SOURCE PASSAGE below:

Spicy Cashew Chicken and Broccoli with Rice or Long Egg Noodles


  • About 1 1/2 pounds cooked chicken (poached breast meat or rotisserie chicken), pulled or thinly sliced

  • 1 head broccoli, cut into florets and stems cut into 1-inch pieces

  • Salt

  • 1 1/2 cups white or brown rice, cooked according to package directions or 1 pound egg tagliatelle (wide egg noodles)

  • 1/4 cup cashew butter

  • 1 1-inch piece of fresh ginger root, peeled and grated

  • 2 large cloves garlic, grated

  • 1 tablespoon Sriracha chili sauce (optional)

  • Juice of 1 lime

  • 1 cup chicken stock or poaching liquid

  • 1/4 cup Tamari, low-sodium soy sauce or liquid amino

  • 1/4 cup hoisin sauce

  • Black pepper

  • 2 tablespoons vegetable or stir fry oil

  • 1 yellow onion, chopped

  • 1 small red bell pepper, chopped

  • 1-2 chili peppers, such as red finger, jalapeño or Fresno peppers, thinly sliced

  • 1 can sliced water chestnuts, drained

  • About 1/2 cup toasted unsalted cashews

  • A few scallions, thinly sliced on an angle

  • Cilantro leaves (optional)


Poach the chicken and cool in its own liquids; save excess stock for another use and chop or pull the meat. Or, remove rotisserie chicken meat from the bones and skin and chop or pull the meat. Par-boil the broccoli in a few inches of salted water for 5 minutes and drain. Cook the white or brown rice according to the package directions or cook the egg pasta. In a small pot, loosen the cashew butter over low heat, then add the ginger, garlic, Sriracha, lime juice, stock, soy sauce and hoisin and season with black pepper. Bring to a bubble, then simmer to let the sauce thicken and the flavors combine. Heat the oil over high heat in large skillet. Add the onions, peppers and broccoli, and stir fry to tender crisp. Add the water chestnuts, sauce and chicken; combine and season, to taste. Serve over rice or toss with long egg noodles; garnish with cashews, scallions and cilantro.

End of SOURCE PASSAGE.

*TASK ITEM:* According to the cashew chicken and broccoli recipe, how long should the broccoli be par-boiled in salted water before draining?

DATASET SECTION below:

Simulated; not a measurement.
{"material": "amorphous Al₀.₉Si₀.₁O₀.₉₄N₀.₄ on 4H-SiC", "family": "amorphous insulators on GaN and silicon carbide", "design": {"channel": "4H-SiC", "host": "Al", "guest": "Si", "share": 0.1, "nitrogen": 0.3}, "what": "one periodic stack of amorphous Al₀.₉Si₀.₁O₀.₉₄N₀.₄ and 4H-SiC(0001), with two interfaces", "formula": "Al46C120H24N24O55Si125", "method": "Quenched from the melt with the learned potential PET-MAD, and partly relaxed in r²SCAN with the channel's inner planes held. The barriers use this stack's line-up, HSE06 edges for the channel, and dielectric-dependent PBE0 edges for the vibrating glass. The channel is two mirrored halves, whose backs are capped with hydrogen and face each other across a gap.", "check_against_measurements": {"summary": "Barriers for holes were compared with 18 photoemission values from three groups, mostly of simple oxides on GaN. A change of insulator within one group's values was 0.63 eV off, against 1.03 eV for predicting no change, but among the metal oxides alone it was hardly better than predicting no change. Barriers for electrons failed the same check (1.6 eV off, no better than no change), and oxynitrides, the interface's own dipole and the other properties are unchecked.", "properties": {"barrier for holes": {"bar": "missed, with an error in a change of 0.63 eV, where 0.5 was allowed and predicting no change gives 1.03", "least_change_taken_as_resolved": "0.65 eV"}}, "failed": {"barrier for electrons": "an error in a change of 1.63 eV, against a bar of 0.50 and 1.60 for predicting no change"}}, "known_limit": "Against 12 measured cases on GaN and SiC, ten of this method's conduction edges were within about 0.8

End of DATASET SECTION.

*EXPECTED ANSWER:* 5 minutes